The Bondi universe: How negative mass drives the cosmological expansion
Giovanni Manfredi, Jean-Louis Rouet, Bruce Miller
TL;DR
This work addresses the cosmic acceleration problem by proposing a Bondi universe with equal positive and negative Bondi masses, analyzed through linear Vlasov–Poisson theory and long-time 1D exact N-body simulations. It demonstrates a double coincidence: a transition from a weakly to a strongly coupled gravitational regime occurs concurrently with a shift from coasting ($a(t) \propto t$) to accelerating expansion, mediated by Bondi runaway acceleration once stable positive/negative mass pairs form. The simulations reveal three expansion phases—ballistic, random-walk acceleration, and uniform acceleration—whose onset coincides with the coupling parameter crossing unity, linking nonlinear dynamics to cosmic acceleration without dark energy. These results suggest a dark-energy–free mechanism for late-time acceleration and motivate extending the analysis to higher dimensions and relativistic gravity to assess observational implications.
Abstract
We identify a new cosmological coincidence that parallels the well-known matter/dark-energy coincidence: the present-epoch transition of the universe from a weakly coupled (collisionless) to a strongly coupled (collisional) gravitational regime. Within a cosmological model containing equal amounts of positive and negative Bondi masses -- consistent with the weak equivalence principle and momentum conservation -- we show that this coupling transition naturally coincides with the shift from a coasting to an accelerating expansion. A linear response analysis of the corresponding Vlasov-Poisson system reveals that mixed positive-negative mass configurations are always unstable, with growth rates that increase at shorter wavelengths, thereby driving the system toward strong coupling.
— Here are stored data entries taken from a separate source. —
Relaxed point defects in Bi2MgO5 (Pbca)

Each is one defect in a periodic cell, named by the atoms that it adds and removes. Nearby atoms may have rearranged, and its site needn't be the most stable one. Unless it was free, the lattice is the bulk crystal's, which may come from another functional.

O in place of one Mg atom (Bi32Mg15O81, charge -1, atomic moments summing to 0.9 μB), loosely relaxed in r2SCAN:
128
Lattice="-11.0113 0 0 -5.5056 0 10.1222 0 16.0309 0" pbc="T T T"
O -9.232 2.205 0.048
O -6.452 5.779 0.012
O -4.556 10.231 0.046
O -3.733 2.201 0.057
O -6.548 0.823 0.178
O -1.046 0.824 0.184
O -7.168 8.81 0.159
O -1.078 9.958 0.44
Bi -2.152 6.948 1.229
Bi -7.683 6.986 1.186
Bi -11.626 14.987 1.201
Bi -6.111 14.983 1.19
Mg -7.961 1.612 1.447
Bi -10.404 3.974 1.389
Bi -4.89 3.974 1.386
Bi -3.348 12.005 1.407
Mg -2.467 1.601 1.457
Mg -5.81 9.614 1.468
Bi -8.918 11.992 1.454
O -8.431 5.124 1.9
O -2.905 5.108 1.917
O -10.917 13.158 1.942
O -5.364 13.152 1.913
O -11.531 7.741 2.248
O -12.012 2.699 2.316
O -6.506 2.725 2.315
O -6.041 7.821 2.311
O -7.274 10.72 2.31
O -7.715 15.886 2.301
O -2.206 15.884 2.329
O -1.913 10.8 2.482
O -9.252 2.71 2.74
O -4.56 10.715 2.742
O -10.461 15.857 2.747
O -4.972 15.874 2.738
O -3.753 2.707 2.757
O -8.769 7.789 2.814
O -3.299 7.827 2.784
O -9.874 10.937 3.026
O -2.646 13.22 3.135
O -8 13.255 3.143
O -11.155 5.056 3.196
O -5.671 5.127 3.162
Mg -10.722 1.596 3.602
Mg -5.229 1.606 3.61
Mg -8.586 9.595 3.646
Mg -3.064 9.62 3.638
Bi -2.135 3.948 3.703
Bi -7.656 3.986 3.683
Bi -11.634 11.964 3.712
Bi -6.13 11.99 3.675
Bi -10.464 6.96 3.868
Bi -4.931 6.978 3.901
Relaxed structures from a DFT study of Sb on Si's site next to interstitial Cl in Si (Fd-3m)

They can include metastable forms, forms that only their symmetry keeps from distorting, and reference structures, such as a clean host or a free molecule. Many lattices were held, and may come from another functional. Learned potentials proposed many of the starting structures, and made any amorphous part.

A supercell with the defect (1 Cl, 1 Sb and 63 Si atoms), relaxed in r2SCAN:
65
Lattice="10.8884 0 0 0 0 10.8885 0 -10.8885 0" pbc="T T T"
Si 0.747 -10.169 0.72
Si 6.092 -10.196 0.713
Si 3.407 -7.48 0.686
Si 8.832 -7.464 0.688
Si 0.651 -4.788 0.719
Si 6.166 -4.759 0.678
Si 3.437 -2.027 0.723
Si 8.741 -2.021 0.845
Si 10.192 -8.863 2.021
Si 4.785 -3.414 2.033
Si 4.737 -8.838 2.065
Si 2.03 -6.146 2.052
Si 7.492 -6.106 2.06
Si 10.204 -3.389 2.07
Si 2.056 -0.689 2.07
Si 7.407 -0.657 2.132
Si 3.4 -10.215 3.429
Si 8.841 -10.209 3.426
Si 0.679 -7.553 3.364
Si 6.128 -7.487 3.411
Si 3.418 -4.784 3.38
Si 8.841 -4.767 3.419
Si 0.693 -2.054 3.418
Si 6.102 -2.068 3.407
Si 10.183 -6.233 4.668
Si 2.079 -3.416 4.736
Si 4.821 -0.677 4.721
Si 2.026 -8.858 4.773
Si 7.488 -8.844 4.781
Si 4.768 -6.131 4.772
Si 7.471 -3.391 4.756
Si 10.215 -0.69 4.767
Si 0.71 -4.941 5.943
Si 3.514 -2.039 6.043
Si 0.656 -10.203 6.141
Si 6.143 -10.228 6.131
Si 3.402 -7.51 6.125
Si 8.847 -7.505 6.144
Si 6.145 -4.776 6.13
Si 8.812 -2.031 6.099
Si 10.066 -3.679 7.158
Si 2.226 -0.556 7.32
Si 4.775 -8.857 7.469
Si 10.203 -8.846 7.53
Si 2.075 -6.126 7.478
Si 7.488 -6.132 7.496
Si 4.806 -3.408 7.494
Si 7.503 -0.657 7.525
Sb 1.476 -2.872 8.051
Si 0.698 -7.472 8.838
Si 6.078 -7.461 8.82
Si 8.851 -4.776 8.845
Si 3.432 -10.2 8.86
Si 8.692 -10.029 8.923
Si 3.491 -4.827 8.884
Si 6.147 -2.043 8.86
Cl 10.294 -1.54 9.007
Si 2.062 -8.826 10.189
Si 7.359 -8.729 10.248
Si 4.823 -6.143 10.24
Si 10.216 -6.127 10.201
Si 7.523 -3.369 10.221
Si 4.78 -0.686 10.215
Si 2.196 -3.546 10.377
Si 9.825 -0.29 10.622

A supercell with the defect (1 Cl, 1 Sb and 215 Si atoms), relaxed in PBEsol:
217
Lattice="16.3327 0 0 0 0 16.3327 0 -16.3327 0" pbc="T T T"
Si 6.127 -15.652 0.681
Si 11.522 -15.627 0.709
Si 3.404 -12.928 0.68
Si 8.824 -12.914 0.689
Si 14.273 -12.902 0.696
Si 0.681 -10.2 0.681
Si 6.117 -10.201 0.681
Si 11.565 -10.198 0.684
Si 3.398 -7.485 0.687
Si 8.851 -7.483 0.681
Si 14.294 -7.478 0.675
Si 0.65 -4.761 0.697
Si 6.145 -4.771 0.693
Si 11.577 -4.751 0.676
Si 3.439 -2.028 0.708
Si 8.843 -2.041 0.688
Si 0.717 -15.583 0.754
Si 14.102 -1.981 0.885
Si 4.762 -14.292 2.039
Si 2.037 -11.568 2.041
Si 7.469 -11.557 2.05
Si 4.753 -8.847 2.045
Si 10.208 -8.84 2.044
Si 15.651 -8.84 2.041
Si 2.027 -6.118 2.046
Si 12.932 -6.116 2.036
Si 10.202 -3.403 2.045
Si 15.634 -3.357 2.047
Si 7.483 -0.679 2.047
Si 10.172 -14.269 2.062
Si 15.629 -14.257 2.077
Si 12.92 -11.549 2.06
Si 7.495 -6.128 2.051
Si 4.782 -3.406 2.055
Si 2.041 -0.692 2.059
Si 12.773 -0.633 2.195
Si 3.407 -15.654 3.405
Si 8.825 -15.646 3.419
Si 14.268 -15.636 3.436
Si 0.673 -12.915 3.419
Si 6.114 -12.927 3.406
Si 11.558 -12.921 3.412
Si 3.399 -10.211 3.404
Si 8.844 -10.203 3.404
Si 14.288 -10.193 3.411
Si 0.68 -7.488 3.408
Si 6.123 -7.489 3.398
Si 11.571 -7.48 3.4
Si 3.4 -4.762 3.4
Si 8.852 -4.771 3.406
Si 14.286 -4.751 3.397
Si 0.674 -2.037 3.424
Si 6.137 -2.048 3.414
Si 11.476 -2.052 3.491
Si 2.039 -14.292 4.762
Si 7.471 -14.282 4.773
Si 12.916 -14.271 4.787
Si 4.759 -11.566 4.765
Si 10.201 -11.562 4.771
Si 15.643 -11.568 4.763
Si 2.043 -8.849 4.761
Si 7.485 -8.843 4.764
Si 12.926 -8.836 4.767
Si 4.766 -6.126 4.755
Si 10.213 -6.124 4.764
Si 15.649 -6.118 4.758
Si 2.045 -3.404 4.768
Si 7.497 -3.406 4.765
Si 12.923 -3.399 4.772
Si 4.77 -0.683 4.764
Si 10.157 -0.667 4.813
Si 15.643 -0.672 4.776
Si 6.121 -15.654 6.131
Si 0.68 -15.649 6.13
Si 11.561 -15.65 6.138
Si 3.4 -12.929 6.12
Si 8.843 -12.929 6.13
Si 14.285 -12.919 6.14
Si 0.686 -10.229 6.101
Si 6.126 -10.209 6.123
Si 11.568 -10.204 6.128
Si 3.409 -7.491 6.116
Si 8.849 -7.486 6.123
Si 14.289 -7.481 6.122
Si 0.681 -4.768 6.125
Si 6.133 -4.771 6.113
Si 11.568 -4.769 6.125
Si 3.408 -2.043 6.125
Si 8.833 -2.049 6.141
Si 14.287 -2.042 6.132
Si 15.646 -8.89 7.438
Si 4.758 -14.285 7.481
Si 10.205 -14.287 7.495
Si 15.651 -14.288 7.488
Si 2.044 -11.568 7.479
Si 7.485 -11.567 7.488
Si 12.925 -11.563 7.497
Si 4.768 -8.847 7.483
Si 10.209 -8.844 7.487
Si 2.049 -6.135 7.473
Si 7.491 -6.125 7.483
Si 12.927 -6.122 7.484
Si 4.781 -3.407 7.47
Si 10.207 -3.404 7.479
Si 15.653 -3.406 7.484
Si 2.047 -0.68 7.484
Si 7.504 -0.674 7.476
Si 12.928 -0.679 7.49
Si 3.403 -15.646 8.841
Si 0.682 -12.922 8.839
Si 6.126 -12.935 8.844
Si 3.411 -10.217 8.841
Si 8.85 -10.209 8.847
Si 0.693 -7.563 8.77
Si 6.131 -7.488 8.844
Si 11.574 -7.487 8.847
Si 3.419 -4.774 8.825
Si 8.858 -4.77 8.843
Si 14.285 -4.766 8.839
Si 0.695 -2.054 8.838
Si 6.175 -2.053 8.801
Si 11.561 -2.047 8.837
Si 8.854 -15.656 8.855
Si 14.293 -15.655 8.85
Si 11.57 -12.933 8.854
Si 14.291 -10.209 8.851
Si 15.626 -6.246 10.081
Si 4.862 -0.654 10.114
Si 2.036 -14.279 10.203
Si 7.496 -14.285 10.205
Si 12.933 -14.297 10.215
Si 4.769 -11.576 10.205
Si 10.212 -11.569 10.208
Si 15.653 -11.572 10.211
Si 2.05 -8.859 10.195
Si 7.491 -8.847 10.205
Si 12.929 -8.849 10.211
Si 4.773 -6.128 10.204
Si 10.218 -6.126 10.207
Si 2.071 -3.411 10.187
Si 7.503 -3.406 10.2
Si 12.921 -3.395 10.199
Si 10.22 -0.683 10.213
Si 15.663 -0.692 10.197
Si 0.703 -4.946 11.382
Si 3.533 -2.016 11.449
Si 14.277 -2.032 11.549
Si 11.587 -15.664 11.585
Si 0.654 -15.626 11.557
Si 6.143 -15.647 11.564
Si 3.403 -12.932 11.57
Si 8.854 -12.932 11.565
Si 14.287 -12.933 11.577
Si 0.683 -10.208 11.564
Si 6.135 -10.219 11.562
Si 11.569 -10.208 11.566
Si 3.42 -7.507 11.56
Si 8.856 -7.489 11.564
Si 14.287 -7.493 11.568
Si 6.146 -4.771 11.562
Si 11.576 -4.763 11.572
Si 8.855 -2.044 11.569
Si 15.519 -3.683 12.634
Si 2.231 -0.528 12.741
Si 4.781 -14.28 12.925
Si 10.208 -14.293 12.928
Si 2.046 -11.563 12.928
Si 7.498 -11.57 12.926
Si 12.925 -11.562 12.933
Si 4.782 -8.861 12.923
Si 10.207 -8.851 12.927
Si 15.656 -8.845 12.924
Si 2.074 -6.136 12.915
Si 7.501 -6.131 12.926
Si 12.922 -6.133 12.939
Si 4.784 -3.411 12.919
Si 10.215 -3.402 12.932
Si 7.495 -0.68 12.926
Si 15.643 -14.28 12.962
Si 12.948 -0.674 12.974
Sb 1.533 -2.877 13.441
Si 3.434 -15.628 14.305
Si 8.844 -15.647 14.292
Si 14.147 -15.483 14.34
Si 0.677 -12.909 14.296
Si 6.136 -12.921 14.287
Si 11.496 -12.864 14.286
Si 3.409 -10.205 14.29
Si 8.843 -10.203 14.287
Si 14.289 -10.2 14.29
Si 0.698 -7.486 14.275
Si 6.179 -7.536 14.281
Si 11.56 -7.494 14.29
Si 3.544 -4.888 14.314
Si 8.852 -4.765 14.291
Si 14.275 -4.775 14.296
Si 6.142 -2.054 14.282
Si 11.561 -2.033 14.306
Cl 15.769 -1.803 14.746
Si 2.04 -14.274 15.642
Si 4.767 -11.568 15.649
Si 2.047 -8.843 15.649
Si 15.663 -6.128 15.635
Si 4.784 -0.689 15.644
Si 7.484 -14.285 15.652
Si 12.806 -14.171 15.692
Si 15.644 -11.557 15.659
Si 10.172 -11.534 15.666
Si 7.509 -8.865 15.656
Si 12.929 -8.841 15.652
Si 4.87 -6.219 15.684
Si 10.214 -6.121 15.653
Si 7.494 -3.407 15.656
Si 12.94 -3.362 15.672
Si 10.198 -0.671 15.662
Si 2.247 -3.589 15.793
Si 15.219 -0.265 16.09

A supercell with the defect (1 Cl, 1 Sb and 215 Si atoms), relaxed in RPBE:
217
Lattice="16.3327 0 0 0 0 16.3327 0 -16.3327 0" pbc="T T T"
Si 6.126 -15.652 0.681
Si 11.521 -15.626 0.71
Si 3.403 -12.928 0.679
Si 8.823 -12.914 0.689
Si 14.271 -12.899 0.698
Si 0.68 -10.201 0.682
Si 6.117 -10.202 0.681
Si 11.563 -10.196 0.685
Si 3.399 -7.488 0.689
Si 8.85 -7.483 0.681
Si 14.294 -7.478 0.675
Si 0.652 -4.762 0.697
Si 6.144 -4.772 0.693
Si 11.575 -4.752 0.678
Si 3.437 -2.03 0.706
Si 8.842 -2.041 0.687
Si 0.711 -15.574 0.761
Si 14.103 -1.981 0.884
Si 4.761 -14.292 2.039
Si 2.037 -11.568 2.041
Si 7.469 -11.558 2.05
Si 4.754 -8.849 2.046
Si 10.206 -8.838 2.046
Si 15.651 -8.84 2.041
Si 2.027 -6.12 2.047
Si 12.932 -6.117 2.036
Si 10.201 -3.403 2.046
Si 15.634 -3.358 2.047
Si 7.482 -0.68 2.046
Si 10.17 -14.268 2.063
Si 15.627 -14.248 2.086
Si 12.916 -11.547 2.061
Si 7.494 -6.128 2.051
Si 4.781 -3.405 2.055
Si 2.039 -0.691 2.057
Si 12.775 -0.633 2.194
Si 3.405 -15.654 3.404
Si 8.824 -15.646 3.419
Si 14.267 -15.634 3.438
Si 0.673 -12.909 3.424
Si 6.114 -12.927 3.406
Si 11.556 -12.92 3.413
Si 3.4 -10.212 3.404
Si 8.843 -10.203 3.405
Si 14.287 -10.193 3.41
Si 0.679 -7.489 3.408
Si 6.123 -7.489 3.399
Si 11.57 -7.48 3.401
Si 3.4 -4.762 3.4
Si 8.851 -4.771 3.406
Si 14.287 -4.752 3.398
Si 0.673 -2.036 3.423
Si 6.137 -2.048 3.414
Si 11.477 -2.051 3.49
Si 2.038 -14.291 4.762
Si 7.47 -14.283 4.773
Si 12.914 -14.27 4.788
Si 4.759 -11.566 4.765
Si 10.199 -11.561 4.772
Si 15.641 -11.564 4.767
Si 2.042 -8.85 4.761
Si 7.484 -8.844 4.765
Si 12.925 -8.836 4.767
Si 4.766 -6.127 4.755
Si 10.212 -6.124 4.764
Si 15.65 -6.119 4.759
Si 2.044 -3.403 4.768
Si 7.497 -3.406 4.765
Si 12.922 -3.399 4.772
Si 4.769 -0.683 4.764
Si 10.158 -0.667 4.812
Si 15.642 -0.672 4.775
Si 6.12 -15.653 6.131
Si 0.68 -15.649 6.13
Si 11.56 -15.649 6.139
Si 3.4 -12.929 6.119
Si 8.842 -12.929 6.13
Si 14.285 -12.919 6.14
Si 0.686 -10.226 6.104
Si 6.126 -10.209 6.124
Si 11.568 -10.204 6.128
Si 3.409 -7.492 6.115
Si 8.849 -7.486 6.123
Si 14.289 -7.482 6.123
Si 0.681 -4.768 6.125
Si 6.133 -4.772 6.113
Si 11.568 -4.769 6.125
Si 3.408 -2.043 6.124
Si 8.833 -2.049 6.14
Si 14.286 -2.042 6.131
Si 15.646 -8.888 7.441
Si 4.758 -14.284 7.48
Si 10.205 -14.286 7.495
Si 15.65 -14.288 7.489
Si 2.044 -11.569 7.478
Si 7.484 -11.567 7.489
Si 12.924 -11.563 7.497
Si 4.768 -8.848 7.483
Si 10.209 -8.844 7.487
Si 2.049 -6.136 7.472
Si 7.491 -6.126 7.483
Si 12.926 -6.123 7.483
Si 4.781 -3.407 7.469
Si 10.208 -3.404 7.48
Si 15.653 -3.406 7.484
Si 2.047 -0.68 7.483
Si 7.504 -0.674 7.475
Si 12.928 -0.679 7.49
Si 3.403 -15.645 8.839
Si 0.681 -12.922 8.839
Si 6.125 -12.935 8.845
Si 3.411 -10.217 8.84
Si 8.85 -10.21 8.846
Si 0.692 -7.56 8.772
Si 6.132 -7.489 8.843
Si 11.574 -7.488 8.847
Si 3.421 -4.776 8.822
Si 8.858 -4.771 8.842
Si 14.285 -4.766 8.837
Si 0.695 -2.054 8.838
Si 6.175 -2.053 8.8
Si 11.561 -2.045 8.837
Si 8.853 -15.655 8.854
Si 14.294 -15.655 8.85
Si 11.57 -12.933 8.854
Si 14.291 -10.21 8.85
Si 15.625 -6.245 10.083
Si 4.863 -0.651 10.111
Si 2.035 -14.28 10.202
Si 7.495 -14.285 10.206
Si 12.933 -14.296 10.214
Si 4.768 -11.576 10.205
Si 10.212 -11.569 10.209
Si 15.652 -11.572 10.211
Si 2.05 -8.86 10.194
Si 7.492 -8.848 10.205
Si 12.929 -8.85 10.21
Si 4.775 -6.129 10.203
Si 10.218 -6.126 10.207
Si 2.072 -3.413 10.182
Si 7.504 -3.406 10.198
Si 12.92 -3.395 10.199
Si 10.219 -0.682 10.213
Si 15.663 -0.692 10.197
Si 0.702 -4.945 11.383
Si 3.538 -2.017 11.443
Si 14.277 -2.034 11.55
Si 11.584 -15.662 11.584
Si 0.655 -15.627 11.557
Si 6.143 -15.645 11.563
Si 3.402 -12.932 11.57
Si 8.853 -12.931 11.565
Si 14.288 -12.933 11.577
Si 0.683 -10.208 11.564
Si 6.135 -10.219 11.562
Si 11.569 -10.208 11.566
Si 3.422 -7.51 11.557
Si 8.857 -7.49 11.564
Si 14.287 -7.494 11.567
Si 6.151 -4.773 11.56
Si 11.575 -4.763 11.571
Si 8.854 -2.043 11.568
Si 15.523 -3.682 12.639
Si 2.236 -0.53 12.737
Si 4.781 -14.279 12.926
Si 10.207 -14.291 12.928
Si 2.045 -11.563 12.928
Si 7.498 -11.57 12.926
Si 12.925 -11.563 12.933
Si 4.783 -8.862 12.923
Si 10.208 -8.852 12.928
Si 15.656 -8.845 12.925
Si 2.076 -6.142 12.913
Si 7.503 -6.133 12.926
Si 12.921 -6.134 12.938
Si 4.788 -3.414 12.915
Si 10.214 -3.401 12.933
Si 7.494 -0.68 12.926
Si 15.643 -14.281 12.963
Si 12.946 -0.673 12.972
Sb 1.548 -2.887 13.432
Si 3.433 -15.629 14.304
Si 8.843 -15.647 14.292
Si 14.144 -15.482 14.341
Si 0.676 -12.91 14.296
Si 6.136 -12.921 14.287
Si 11.497 -12.864 14.287
Si 3.408 -10.206 14.289
Si 8.843 -10.203 14.287
Si 14.289 -10.2 14.29
Si 0.698 -7.487 14.275
Si 6.179 -7.537 14.281
Si 11.56 -7.494 14.291
Si 3.549 -4.895 14.313
Si 8.852 -4.765 14.292
Si 14.275 -4.777 14.296
Si 6.141 -2.054 14.281
Si 11.56 -2.033 14.305
Cl 15.805 -1.779 14.758
Si 2.038 -14.276 15.643
Si 4.767 -11.568 15.649
Si 2.047 -8.845 15.65
Si 15.663 -6.128 15.635
Si 4.782 -0.689 15.643
Si 7.483 -14.286 15.652
Si 12.805 -14.169 15.693
Si 15.644 -11.557 15.66
Si 10.172 -11.534 15.667
Si 7.509 -8.866 15.657
Si 12.929 -8.841 15.653
Si 4.87 -6.222 15.686
Si 10.214 -6.121 15.653
Si 7.492 -3.407 15.655
Si 12.938 -3.363 15.672
Si 10.197 -0.671 15.662
Si 2.252 -3.597 15.792
Si 15.216 -0.257 16.095

Se 1.315 4.56 10.297
Sn 7.436 4.561 10.369
Se 3.083 1.404 20.634
Sn 5.808 1.481 20.624
Sn 3.102 7.549 20.609
Se 5.791 7.634 20.632
Se 8.969 7.69 22.011
Sn 1.458 4.496 22.125
Se 7.618 4.501 22.101
Sn 8.953 1.393 22.239
Ir 6.707 6.746 22.695
Ir 2.368 2.139 22.772
Ir 2.201 6.872 22.848
Ir 6.606 2.294 22.852
Sn 4.464 5.821 23.383
Se 4.459 3.201 23.589
Sn 5.852 8.959 23.653
Se 3.074 -0.001 23.805

A (31-42) slab (32 Ir, 48 Se and 48 Sn atoms), relaxed in r2SCAN+rVV10:
128
Lattice="8.9857 0 0 0.0557 28.4284 0 0 0 27.9631" pbc="T T F"
Se 0.019 2.997 7.262
Ir 2.027 2.698 8.466
Ir 7 2.936 8.516
Sn 7.583 7.052 8.954
Se 1.447 6.932 9.184
Se 4.498 11.598 9.189
Sn 4.524 2.527 9.257
Se 3.125 21.256 9.258
Sn 0.095 25.915 9.326
Se 7.757 10.343 9.513
Sn 5.891 15.109 9.71
Sn 5.698 21.084 9.655
Se 5.862 24.666 9.657
Sn 7.622 0.881 9.813
Ir 6.637 12.613 9.822
Se 1.346 0.97 9.934
Sn 1.327 10.447 9.878
Ir 2.413 12.754 9.932
Se 3.186 15.122 9.91
Sn 3.115 18.505 9.942
Se 0.092 23.244 9.869
Ir 6.749 26.909 9.85
Ir 2.296 27.099 9.934
Se 5.982 18.527 10.012
Sn 3.27 24.793 9.991
Se 4.551 28.154 10.104
Sn 1.485 4.498 10.176
Se 7.609 4.471 10.208
Sn 4.533 9.043 10.177
Sn 8.987 13.423 10.318
Ir 6.859 8.509 11.041
Ir 2.237 8.415 11.07
Ir 6.88 22.816 11.12
Ir 2.295 22.753 11.161
Se 4.508 3.136 11.94
Sn 0.103 17.508 12.079
Se 8.989 7.94 12.226
Se 3.147 12.636 12.216
Sn 5.943 12.705 12.213
Se 1.402 26.845 12.187
Sn 7.578 26.83 12.218
Sn 4.569 22.426 12.3
Se 5.896 16.077 12.429
Ir 6.777 18.435 12.441
Se 7.676 1.847 12.487
Sn 5.871 6.611 12.454
Sn 3.232 16.097 12.494
Ir 2.4 18.531 12.473
Sn 7.751 20.852 12.52
Sn 1.377 1.928 12.583
Ir 6.724 4.201 12.553
Ir 2.327 4.317 12.615
Se 3.19 6.664 12.701
Se 1.434 20.9 12.664
Sn 4.498 0.404 12.782
Se 0.044 14.74 12.752
Se 5.896 10.119 12.949
Sn 3.031 10.025 12.981
Sn 1.522 24.293 13.039
Se 7.652 24.275 12.997
Se 4.562 19.594 13.056
Sn 0.017 5.251 13.227
Ir 2.256 14.185 13.933
Ir 2.26 28.354 13.948
Ir 6.772 0.047 14.03
Ir 6.823 14.306 14.015
Sn 0.025 8.981 14.736
Sn 7.561 18.368 14.924
Se 4.521 23.066 14.907
Se 3.131 4.113 15.015
Sn 5.997 4.207 14.982
Se 1.432 18.385 14.966
Sn 4.53 13.828 15.181
Se 9.039 27.921 15.212
Se 5.837 7.568 15.262
Ir 6.701 9.915 15.348
Se 7.649 21.76 15.299
Ir 2.304 10.03 15.41
Sn 7.65 12.304 15.38
Sn 1.332 21.808 15.443
Sn 3.157 7.621 15.509
Se 1.352 12.384 15.476
Ir 6.684 24.129 15.49
Ir 2.306 24.225 15.522
Se 3.187 26.584 15.534
Sn 5.851 26.563 15.469
Sn 3.085 1.526 15.75
Se 5.88 1.596 15.747
Se 0.038 6.292 15.737
Sn 1.505 15.83 15.745
Sn 4.514 20.234 15.663
Se 7.681 15.816 15.776
Sn 8.98 25.152 15.884
Se 4.519 11.096 16.024
Ir 2.203 19.844 16.843
Ir 6.788 19.907 16.802
Ir 2.169 5.723 16.922
Ir 6.791 5.816 16.893
Sn 0.041 0.809 17.645
Sn 4.494 5.189 17.786
Sn 7.543 9.734 17.787
Se 1.419 9.76 17.755
Se 4.532 14.507 17.859
Ir 6.615 1.477 18.031
Se 7.681 13.262 18.029
Ir 6.787 15.561 18.029
Sn 5.813 17.867 17.972
Se 3.102 24.133 17.951
Sn 5.968 24.155 18.021
Ir 2.39 1.619 18.141
Sn 7.701 3.785 18.085
Ir 2.334 15.751 18.113
Se 8.992 19.416 18.094
Se 5.897 27.539 18.053
Sn 1.405 13.351 18.151
Se 3.222 17.994 18.306
Sn 3.385 21.576 18.308
Sn 3.192 27.551 18.253
Se 1.27 3.889 18.45
Sn 8.988 16.745 18.638
Sn 4.504 11.705 18.706
Se 5.958 21.404 18.705
Se 4.53 2.634 18.774
Se 7.581 7.3 18.78
Sn 1.444 7.18 19.009
Ir 2.027 11.295 19.447
Ir 7.001 11.534 19.497
Se 0.022 11.235 20.701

Using long-time, exact one-dimensional N-body simulations, we demonstrate that the universe undergoes three successive expansion phases: an initial ballistic regime, an intermediate random-walk acceleration driven by sporadic Bondi encounters, and finally a uniformly accelerating phase triggered by the formation of stable positive/negative mass pairs. The onset of this last phase occurs precisely when the coupling parameter crosses unity, linking the two cosmological coincidences through a single dynamical mechanism. These results suggest that cosmic acceleration may arise from the nonlinear dynamics of a gravitationally neutral mixed-mass universe, without invoking dark energy or a cosmological constant.